Example: R program to remove multiple columns by position

R

# load the library 
library(dplyr) 
  
# create dataframe with 3 columns 
# id,name and address 
data1=data.frame(id=c(1,2,3,4,5,6,7,1,4,2), 
                   
                 name=c('sravan','ojaswi','bobby', 
                        'gnanesh','rohith','pinkey', 
                        'dhanush','sravan','gnanesh', 
                        'ojaswi'), 
                   
                 address=c('hyd','hyd','ponnur','tenali', 
                           'vijayawada','vijayawada','guntur', 
                           'hyd','tenali','hyd')) 
  
# remove name and id  columns by  
# its position 
print(select(data1,-c(1,2))) 

Output:

Drop column which contains a value or matches a pattern

Let’s see how to remove the column that contains the character/string.

Method 1: Using contains()

Display the column that contains the given substring and then -contains() removes the column that contains the given substring.

Syntax:

select(dataframe,-contains(‘sub_string’))

Here, dataframe is the input dataframe and the sub_string is the string present in the column name that will be removed.

Method 2: Using matches()

Display the column that contains the given substring and then -matches() removes the column that contains the given substring

Syntax:

select(dataframe,-matches(‘sub_string’))

Here, dataframe is the input dataframe and the sub_string is the string present in the column name that will be removed.
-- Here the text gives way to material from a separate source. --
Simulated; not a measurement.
{"formula": "AsPS3", "space_group": "Ima2", "property": "refractive index and optical absorption", "method": {"name": "r²SCAN+rVV10 by independent particles, moved to HSE06's gap, without excitons, local fields, phonons or spin–orbit coupling", "program": "dft", "known_error": "In our tests on 54 crystals with direct gaps over 1.2 eV, it missed the refractive index measured below the gap by 3% on average, while Abbe numbers were about a quarter too high, and absorption near the edge was often only half the measured."}, "notes": ["Local fields would lower the index and the absorption most for light polarised perpendicular to its chains.", "The onsets share the error of HSE06's gap. In our tests on 150 semiconductors to which it gave 1 to 4 eV, HSE06 missed the measured gap by 0.3 eV on average, and was up to about 1 eV too narrow in ionic ones.", "Coordinates of k are in the reciprocal axes of the conventional cell.", "The remaining notes are on the crystal's structure and ground state.", "The gap in r²SCAN+rVV10 is typically 20 to 30% too narrow, by our tests."], "values": {"refractive_index_at_long_wavelengths": 2.37, "electronic_permittivity": 5.64, "refractive_index_at_589_nm": 2.55, "refractive_index_at_589_nm_by_polarisation": {"along a": 2.68, "along b": 2.42, "along c": 2.53}, "birefringence_at_long_wavelengths": 0.255, "birefringence_at_589_nm": 0.26, "abbe_number": null, "onset_of_direct_absorption_at_1_per_μm_eV": 2.78, "onset_above_band_gap_eV": 0.23, "onset_of_direct_absorption_at_10_per_μm_eV": 3.33, "direct_absorption_at_589_nm_per_μm": 0, "efficiency_of_an_ideal_solar_cell_0.5_μm_thick_by_direct_absorption_percent": 7.3}, "structure": {"cell": {"a": 6.319, "b": 7.033, "c": 12.229}, "sites": [["As", "4b", 0.25, 0.1797, 0], ["P", "4b", 0.25, 0.6672, 0.4755], ["S", "4b", 0.25, 0.7817, 0.6202], ["S", "8c", -0.0005, 0.7413, 0.3709]], "relaxed_in": "r²SCAN+rVV10", "starting_structure": "a calculated one from the Alexandria database"}, "ground_state": {"method": "r²SCAN+rVV10", "program": "dft", "energy_above_hull_meV_per_atom": 103, "magnetic_order": "none"}, "notes_on_the_results": {"notes": ["Every transition is moved up by 0.62 eV, which makes the least direct gap 2.66 eV, as in HSE06. The band gap in HSE06 is 2.55 eV, and without phonons nothing is absorbed between the two.", "The transition across r²SCAN+rVV10's least direct gap, at a point near k = (0.36, 0.13, 0), is weak: its Kane energy 2|p|²/m is 0.04 eV, as a mean over polarisations (0.00 along a, 0.13 along b and 0.01 along c). The first transition at that point whose mean Kane energy is 1 eV or more lies 1.64 eV higher.", "Some polarisation reaches 1 per μm at 2.68 eV, and at 2.90 eV all of them do, a spread of 0.22 eV. By axis, it is first reached at 2.90 eV along a, 2.68 eV along b and 2.77 eV along c.", "Up to 10 eV, the mean ε₂, smoothed by 0.1 eV, has peaks of 6.3 at 4.4 eV, 7.3 at 5.8 eV, 7.5 at 6.5 eV and 6.5 at 8.8 eV.", "The mean index rises by 0.1746 from 656 to 486 nm, for an Abbe number of 8.9, which doesn't count, since the crystal absorbs at or near those wavelengths.", "Sunlight (AM1.5G) offers 5.6 mA/cm² above the band gap of 2.55 eV, of which a film 500 nm thick on a mirror, with no reflection at its front, absorbs 3.6 by direct transitions. With only the radiative loss of a perfect absorber with that gap, a film's efficiency would be 7.3%."]}, "run_times": {"this_property": ["HSE06 single point with band energies (10 atoms, 32 k-points, bands at 8 k-points): 20 s on 16 vCPUs (AMD EPYC).", "r²SCAN+rVV10 single point with independent-particle optics (10 atoms, 72 k-points, 36-point k-mesh for the optics, 87 bands, k·p interpolation between the k-points): 45 s on 4 vCPUs (AMD EPYC).", "r²SCAN+rVV10 single point with independent-particle optics (10 atoms, 72 k-points, 1 k-point for the optics, 19 empty bands): 43 s on 4 vCPUs (AMD EPYC).", "Together these used 11 vCPU-minutes."]}}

Example: R program that removes column using contains() method

R

# load the library 
library(dplyr) 
  
# create dataframe with 3 columns  
# id,name and address 
data1=data.frame(id=c(1,2,3,4,5,6,7,1,4,2), 
                   
                 name=c('sravan','ojaswi','bobby', 
                        'gnanesh','rohith','pinkey', 
                        'dhanush','sravan','gnanesh', 
                        'ojaswi'), 
                   
                 address=c('hyd','hyd','ponnur','tenali', 
                           'vijayawada','vijayawada','guntur', 
                           'hyd','tenali','hyd')) 
  
  
# remove column that contains na 
print(select(data1,-contains('na'))) 
      
# remove column that contains re 
print(select(data1,-contains('re')))

Output:

Remove column which starts with or ends with certain character

Here we can also select columns based on starting and ending characters.
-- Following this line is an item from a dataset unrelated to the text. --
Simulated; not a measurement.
{"formula": "Ag5CrBr8", "space_group": "Cmmm", "property": "band gap", "method": {"name": "HSE06, without phonons or spin–orbit coupling", "program": "dft", "known_error": "In our tests on 44 magnetic insulators of 3d metals, HSE06 missed the measured gap, mostly an edge of absorption, by 0.7 eV on average, and was usually too wide."}, "notes": ["The least direct gap is taken within one spin.", "Coordinates of k are in the reciprocal axes of the conventional cell.", "The remaining notes are on the crystal's structure and ground state.", "r²SCAN+U+rVV10 can choose the wrong magnetic order, or give one to a crystal that really has none."], "caution": "The crystal's structure or ground state is in some doubt; see the notes after the results.", "values": {"band_gap_eV": 1.7, "gap_type": "indirect", "valence_top_at": "zone-boundary point k = (0, 1, 0)", "conduction_bottom_at": "zone-boundary point k = (0.5, 0.5, 0.5)", "least_direct_gap_eV": 1.74, "least_direct_gap_at": "zone-boundary point k = (0, 1, 0)", "sizes_of_the_largest_moments_within_atomic_spheres_μB": {"Cr": 2.97}}, "structure": {"cell": {"a": 8.006, "b": 11.182, "c": 8.118}, "sites": [["Ag", "2a", 0, 0, 0], ["Ag", "8m", 0.25, 0.25, 0.2399], ["Cr", "2d", 0, 0, 0.5], ["Br", "4i", 0, 0.2571, 0], ["Br", "4j", 0, 0.2274, 0.5], ["Br", "8o", 0.227, 0, 0.2815]], "relaxed_in": "r²SCAN+U+rVV10 (U = 1 eV on Cr)", "starting_structure": "a calculated one, made by putting other elements into a structure from the Materials Project or the Crystallography Open Database and relaxing it with the learned potential PET-OMat"}, "ground_state": {"method": "r²SCAN+U+rVV10", "program": "dft", "energy_above_hull_meV_per_atom": 27, "band_gap_eV": 0.7, "magnetic_order": "ferromagnetic", "kind_of_order_is_decided_in_this_method": false}, "notes_on_the_results": {"notes": ["Both edges belong to the majority spin.", "The remaining notes are on the crystal's structure and ground state.", "The magnetic order is undecided, since the lowest states are too close to rank with confidence.", "The gap depends on the order: in r²SCAN+U+rVV10 and on the same k-points, another state, with opposed spins and no net moment, has a gap that is 0.09 eV wider."]}, "run_times": {"this_property": ["HSE06 single point with band energies (14 atoms, 3×3×3 k-mesh, bands at 10 k-points, spin-polarised): 30 s on 16 vCPUs (AMD EPYC)."]}}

starts_with() is used to return the column that starts with the given character and -starts_with() is used to remove the column that starts with the given character.

Syntax:

select(dataframe,-starts_with(‘substring’))
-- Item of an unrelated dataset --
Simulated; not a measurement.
{"formula": "Ca4Au5Zn2", "space_group": "P2/m", "property": "Bader charges", "method": {"name": "r²SCAN, with Bader's analysis of the density", "program": "our DFT code", "known_error": "In our tests on over 100 crystals, our DFT code's and VASP's mean charges of an element differed by 0.01 e in the median, and by about 0.3 e at most, in perchlorates, where our DFT code's match a calculation with all the electrons."}, "notes": ["Sites are numbered by element in the order of the structure's list, and are given only where an element's atoms differ by 0.05 e or more.", "A Bader charge is not an oxidation state: in a salt it's usually smaller, and in an alloy it also counts how the atoms share the space.", "Our own script averages the atoms' charges, and gives any maximum of the density on a bond between two like atoms of a non-metal or metalloid to those atoms.", "Electrons between the atoms, as in an electride, count as an atom's unless the density has a maximum there.", "The values leave out spin–orbit coupling."], "values": {"mean_charges_e": {"Ca": 1.43, "Au": -1.04, "Zn": -0.27}, "charges_of_unlike_sites_e": {"Au1": -0.78, "Au2": -1.11, "Au3": -1.09}, "mean_basin_volumes_Å3": {"Ca": 13.9, "Au": 30.3, "Zn": 21.7}}, "structure": {"cell": {"a": 7.399, "b": 4.01, "c": 8.441, "beta": 90.99}, "sites": [["Ca", "2m", 0.2248, 0, 0.372], ["Ca", "2m", 0.2735, 0, 0.8742], ["Au", "1b", 0, 0.5, 0], ["Au", "2n", 0.0853, 0.5, 0.6515], ["Au", "2n", 0.3701, 0.5, 0.1279], ["Zn", "2n", 0.4272, 0.5, 0.6271]], "relaxed_in": "r²SCAN", "starting_structure": "a calculated one from the Alexandria database"}, "ground_state": {"method": "r²SCAN", "program": "our DFT code", "energy_above_hull_meV_per_atom": 70, "magnetic_order": "none"}, "run_times": {"this_property": ["Our DFT code, r²SCAN single point with Bader charges (11 atoms, 360 k-points): 13 s on 16 vCPUs (AMD EPYC)."]}}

Where, dataframe is the input dataframe and substring is the character/string that starts with it

ends_with() is used to return the column that ends with the given character and -ends_with() is used to remove the column that ends with the given character.

Syntax:

select(dataframe,-ends_with(‘substring’))

Where, dataframe is the input dataframe and substring is the character/string that ends with it.

Example 1: R program to remove a column that starts with character/substring

R

# load the library 
library(dplyr) 
  
# create dataframe with 3 columns  
# id,name and address 
data1=data.frame(id=c(1,2,3,4,5,6,7,1,4,2), 
                   
                 name=c('sravan','ojaswi','bobby', 
                        'gnanesh','rohith','pinkey', 
                        'dhanush','sravan','gnanesh', 
                        'ojaswi'), 
                   
                 address=c('hyd','hyd','ponnur','tenali', 
                           'vijayawada','vijayawada','guntur', 
                           'hyd','tenali','hyd')) 
  
  
# remove column that starts with na 
print(select(data1,-starts_with('na'))) 
      
# remove column that starts with ad 
print(select(data1,-starts_with('ad')))

Output:

Example 2: R program to remove column that ends with character/substring

R

# load the library 
library(dplyr) 
  
# create dataframe with 3 columns  
# id,name and address 
data1=data.frame(id=c(1,2,3,4,5,6,7,1,4,2), 
                   
                 name=c('sravan','ojaswi','bobby', 
                        'gnanesh','rohith','pinkey', 
                        'dhanush','sravan','gnanesh', 
                        'ojaswi'), 
                   
                 address=c('hyd','hyd','ponnur','tenali', 
                           'vijayawada','vijayawada','guntur', 
                           'hyd','tenali','hyd')) 
  
  
# remove column that ends with d 
print(select(data1,-ends_with('d'))) 
      
# remove column that starts with ss 
print(select(data1,-ends_with('ss')))

Output:

Drop column name with Regular Expression

Here we are going to drop the column based on the pattern given in grepl() function. It will find a pattern and remove the column based on the given pattern

Syntax:

dataframe[,!grepl(“pattern”,names(dataframe))]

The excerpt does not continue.